Israel Widens Lebanon Push After Beaufort Castle Seizure
Netanyahu has ordered Israeli troops to move deeper into Lebanon after seizing Beaufort Castle, raising new doubts over a six-week ceasefire.
A 900-year-old castle has become the newest symbol of a war that refuses to stay paused.
Israeli Prime Minister Benjamin Netanyahu has ordered troops to push deeper into Lebanon, even though a ceasefire has been in place for more than six weeks. For families near the border, that word now sounds very thin.
The latest flashpoint is Beaufort Castle, a medieval fortress in southern Lebanon. Israeli troops have seized it, along with a nearby ridge that overlooks parts of southern Lebanon and northern Israel.
Israel pushes past the ceasefire
Netanyahu said he had told the military to expand its ground operation in Lebanon. His stated aim is to tighten Israel’s hold over areas earlier controlled by Hezbollah.
That is a big step because the ceasefire, announced in mid-April, was meant to lower the temperature. Instead, both sides have kept trading fire.
The Lebanese government says more than 3,370 people have died since the Israeli incursion began. Israel says 24 of its soldiers and four civilians have been killed in the same period.
The human cost is wider than the death toll. Israeli strikes and evacuation orders have displaced more than 1.2 million Lebanese people since March 2. Tens of thousands of Israelis in the north have also left their homes because of Hezbollah rockets and drones.
For an Indian reader, this is not a distant map story. West Asia sits close to Indian migration, trade, energy, pilgrimage routes, and family networks. When conflict spreads there, ordinary Indians feel the tremor through ticket prices, job worries, and anxious calls home.
Why Beaufort Castle matters
Beaufort Castle is not just an old stone structure on a hill. Its location gives whoever holds it a sharp view over southern Lebanon and northern Israel.
The Israeli military says attacks toward Israeli residential areas have been launched from the wider region. By taking the castle and ridge, Israel gains a stronger position in the south.
This is also heavy with memory. Israel last held the site before May 2000, when it withdrew from southern Lebanon after an 18-year presence.
Defence Minister Israel Katz said Israeli soldiers would keep Beaufort as part of a security zone in southern Lebanon. He also shared a photo showing the Israeli flag at the castle.
That image matters in wartime politics. Talal Atrissi, a sociology professor at the Lebanese University, said the flag photo seemed aimed at Israeli society.
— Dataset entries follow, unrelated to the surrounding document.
Properties predicted by machine learning for known or invented materials:

With ML-r2SCAN with HSE06 band edges, we obtain for the CoGa3/AlGaN2(10-10) interface (remark: this method failed a lab check) an electron Schottky barrier of 1.85 eV.
With ML-optB86b-vdW, we obtain for KRb3Ge4Se12 (R-3m) a predicted energy gap of 1.10 eV.
With ML-r2SCAN+rVV10, we obtain for non-crystalline Al2O3-Nb2O5-Ta2O5 (24 mol% Nb2O5 and 21 mol% Ta2O5, balance Al2O3) (remark: a learned potential made the glass) a mass density of 4.83 g/cm3.
Calculations on HfPd2Zn (I4/mmm) with ML-r²SCAN yield a predicted energy gap of 0.00 eV.
Calculations on Pt(111) on W2C(101) (ζ-Fe2N structure) with ML-r2SCAN+rVV10 (remark: this method failed a lab check) yield an interfacial cleavage energy of 4.42 J m⁻².
With ML-r²SCAN, we obtain for Dy3Y4Ge4 (#71) a G-modulus of 46.4 GPa.
With ML-r²SCAN, we obtain for the (20-1) surface plane of Sr2ThNb2WO12 (#15) (from the bulk band edges) an E_vac − E_VBM of 7.44 eV.
With ML-r2SCAN+rVV10 with HSE06 band edges, we obtain for Co(0001) on LiTaO3(11−20) (lithium niobate structure) an electron Schottky barrier of 1.47 eV.
Calculations on Be4Ga8SiMo3N16 (#1) with ML-r2SCAN, quasi-harmonic to first order yield a mean linear thermal expansion coefficient at 300 K from r2SCAN of 4.3 ×10⁻⁶ K⁻¹.
With ML-HSE06, we obtain for Li2PtS3 (P-31m) an electronic dielectric constant of 7.99.
With ML-r²SCAN, we obtain for WMo2GaSi5 (#5) a G-modulus of 161 GPa.
With ML-r²SCAN, we obtain for the (10-11) surface plane of ThTi2Rh9 (#188) a surface formation energy of 2.24 J m⁻².
With ML-r2SCAN+D3, we obtain for non-crystalline As5Ga9Ge38S14Te34 (remark: a learned potential made the glass) a formation energy per atom of -0.07 eV per atom.
With ML-r²SCAN, we obtain for ZnAg2Cd (#225) an intrinsic resistivity at 300 K of 5.5 μΩ cm.
With ML-r²SCAN, we obtain for Rb4KNp3O12 (#2) (remark: without LO-TO splitting) a highest phonon wavenumber at q = 0 (without LO–TO splitting) of 776 1/cm.
With ML-r2SCAN with HSE06's shift, we obtain for amorphous Ti63Si37 oxide (remark: a learned potential made the glass; this method failed a lab check) a predicted Tauc bandgap E_g of 4.34 eV.
Calculations on the LuSi/AlAs(001) interface with ML-r2SCAN with HSE06 band edges (remark: this method failed a lab check) yield an electron Schottky barrier of 0.57 eV.
Calculations on Ni16O15(OH)2 (P-3m1) with ML-r2SCAN+U yield a G-modulus of 92 GPa.
With ML-HSE06+SOC, we obtain for Ga4SiSeS3 (#5) a hole effective mass m_h* of 0.77 m₀.
With an ML model of a dielectric-dependent hybrid+SOC, we obtain for Ba0.5Pb0.5Zr0.5Ti0.5O3/NaSbO3 on SrHfO3(001) (remark: this method failed a lab check) a valence band offset of Ba0.5Pb0.5Zr0.5Ti0.5O3 with respect to NaSbO3 of 1.00 eV.
With ML-GGA-PBEsol, we obtain for V3Ag11Te18 (P6/mmm) an intrinsic resistivity at 300 K of 165 μΩ cm.
Calculations on the (100) surface plane of CrVMoO7 (#2) with ML-r²SCAN yield an E_vac − E_VBM of 7.15 eV.
Calculations on the (11-20) surface plane of NaSc2AsS2 (#160) with ML-r²SCAN yield an E_vac − E_VBM of 4.51 eV.
With ML-r2SCAN with HSE06's shift, we obtain for non-crystalline Zr0.67La0.33OxNy (N/(N+O) = 0.44) (remark: a learned potential made the glass; this method failed a lab check) a predicted Tauc bandgap E_g of 3.09 eV.
Calculations on a copper-site vacancy in Cu2InAlTe4 (#121) with ML-r2SCAN+rVV10 with HSE06 band edges (remark: further charges may be stable) yield a (0/-) thermodynamic transition level above the valence band edge of 0.03 eV.
With ML-r2SCAN+rVV10, we obtain for the (100) surface plane of NiHf4SiBi3 (#215) a surface formation energy of 1.07 J m⁻².
With ML-GW (G0W0 from r2SCAN), we obtain for Ca2Lu2O5 (Ima2) a predicted energy gap of 5.16 eV.
With ML-r²SCAN, we obtain for Sr5ZnO6 (C2/m) a r2SCAN electronic dielectric constant of 3.77.
With ML-r2SCAN+U, we obtain for Na2MgFeO4 (P2/c) a B_0 of 115 GPa.
Calculations on the (111) surface plane of W3Sn (#223) with ML-r2SCAN+rVV10 yield a workfunction of 4.43 eV.
With ML-r²SCAN, we obtain for the (01-15) surface plane of Mg4Ag3Bi (#166) a workfunction of 3.86 eV.
Calculations on CaTi2Ir3 (P4/mmm) with ML-r²SCAN yield a formation energy from the elements of -0.83 eV per atom.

In plain terms, it told voters and soldiers that the army was still gaining ground.
But symbols cut both ways. For Lebanese civilians, the return of Israeli troops to a historic site will feel like history walking back through the door.
Hezbollah’s drones change the fight
Hezbollah has leaned on cheap, easy-to-build attack drones in recent weeks. These drones can be hard for air defences to stop, especially when launched in groups or from close range.
Israel says such drones have killed several of its soldiers in southern Lebanon. That helps explain why the Israeli military wants control of higher ground and key routes.
The Israeli military already held territory up to the Litani River. Troops are now pushing toward the Zaharani River, about 10 km farther north.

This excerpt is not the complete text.